While they are old enough to be performing for AARP not the ATP, Iggy Pop and the Stooges had energy to burn and tore apart Kutsher’s Stardust Ballroom, performing the entirety of Raw Power (plus a few more key Stooges tracks) with more vigor than any other act at the festival. Here Mr. Pop slithers over some speakers.


The antidote to the standard music festival rocks the Catskills

words by Donny Kutzbach, photos by Daryl P. Brothers

The formula is simple: Convince the crème de la crème of indie, underground, hip-hop, and beyond to converge on a beatup old resort for three days, keep the capacity under 3,000 people, add some film screenings, a couple comedians, and some other events—and you’ve got yourself a festival.

Or maybe the antidote to the usual festival.

Under the care of event creator and curator Barry Hogan, All Tomorrow’s Parties—ATP for short—delivers unique festival experiences that eschew the normal cattle call of giant fields and tens of thousands of fans crammed in.

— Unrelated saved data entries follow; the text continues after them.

Calculated properties

Task: estimate the constrained RPA (on PBEsol's bands without spin) result for CdCl2-type nickelous iodide.
Answer: Hund's coupling J in the frontier d bands by constrained RPA 0.27 eV, ratio of the cost of moving an electron between two ions to its orbitals' spread by hopping 1.99, ratio U/W of the frontier d bands by constrained RPA 1.52 and repulsion U in the frontier d bands by constrained RPA 1.5 eV

Q: What does constrained RPA (on PBEsol's bands without spin) give for 1T-VCl2 (P-3m1)?
A: The Hund's coupling J in the frontier d bands by constrained RPA is 0.41 eV, the ratio of the cost of moving an electron between two ions to its orbitals' spread by hopping is 2.70, the ratio U/W of the frontier d bands by constrained RPA is 2.53 and the repulsion U in the frontier d bands by constrained RPA is 3.5 eV.

Task: estimate the constrained RPA (on r²SCAN's bands without spin) result for VBr3 (P-1).
Answer: Hund's coupling J in the frontier d bands by constrained RPA 0.42 eV, ratio of the cost of moving an electron between two ions to its orbitals' spread by hopping 2.90, ratio U/W of the frontier d bands by constrained RPA 4.61 and repulsion U in the frontier d bands by constrained RPA 3.3 eV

Calculations on pseudobrookite-type magnesium dititanate with DFT (PBEsol) yield a calculated density of 3.67 g cm⁻³ and an energy above the lowest-energy combination of other phases of -2 meV/atom. Measurements on it find a density of 3.66 g/cm³ (theoretical full density).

With 10 years under his belt in Britain, Hogan can now claim a third successful ATP in America following this past weekend’s event.

Kutsher’s Country Club, a once majestic kosher resort nestled in the Catskills, was actually the inspiration for the backdrop tp the film Dirty Dancing. Now a rundown shadow of its past glory, Kutsher’s is a surreal place lost in time—perfect for ATP. It also helps that the resort’s Stardust Ballroom is a perfect size and sounding live room.

With guidance from a guest curator, the film director Jim Jarmusch, the weekend’s lineup included Iggy and the Stooges, reunited metal lords Sleep, Sonic Youth, Explosions in the Sky, Mudhoney, Papa M, Tortoise, Shellac, NEU!’s Michael Rother and friends as Hallgallo Sian Alice Group, the Greenhornes, Raekwon, GZA, the Black Angels, Wooden Shjips, Fucked Up, Hope Sandoval and the Warm Inventions, Dungen, and more.


Legendary Seattle grunge punks Mudhoney performing Superfuzz Bigmuff Plus Early Singles. Left to right: Guy Maddison, Dan Peters, Mark Arm, and Steve Turner.


Sian Ahern of Sian Alice Group in the midst of a stunning set of their indescribably unique, ethereal, atmospheric brand of rock that deservedly draws comparisons to Spiritualized, the Sugarcubes, and Cocteau Twins.


Texas instrumental rockers Explosions in the Sky delivering warm, loud, psychedelic soundtrack rock.


San Francisco’s Girls show off their gift for knackered, jangly power pop.


Complete with grim robe cloaks, too many giant stacks of amps to count, and a lot of haze, Sunn O))) & Boris present Altar—a very rare performance of their collaborative drone/doom metal masterpiece—in what proved one of ATP’s highlights.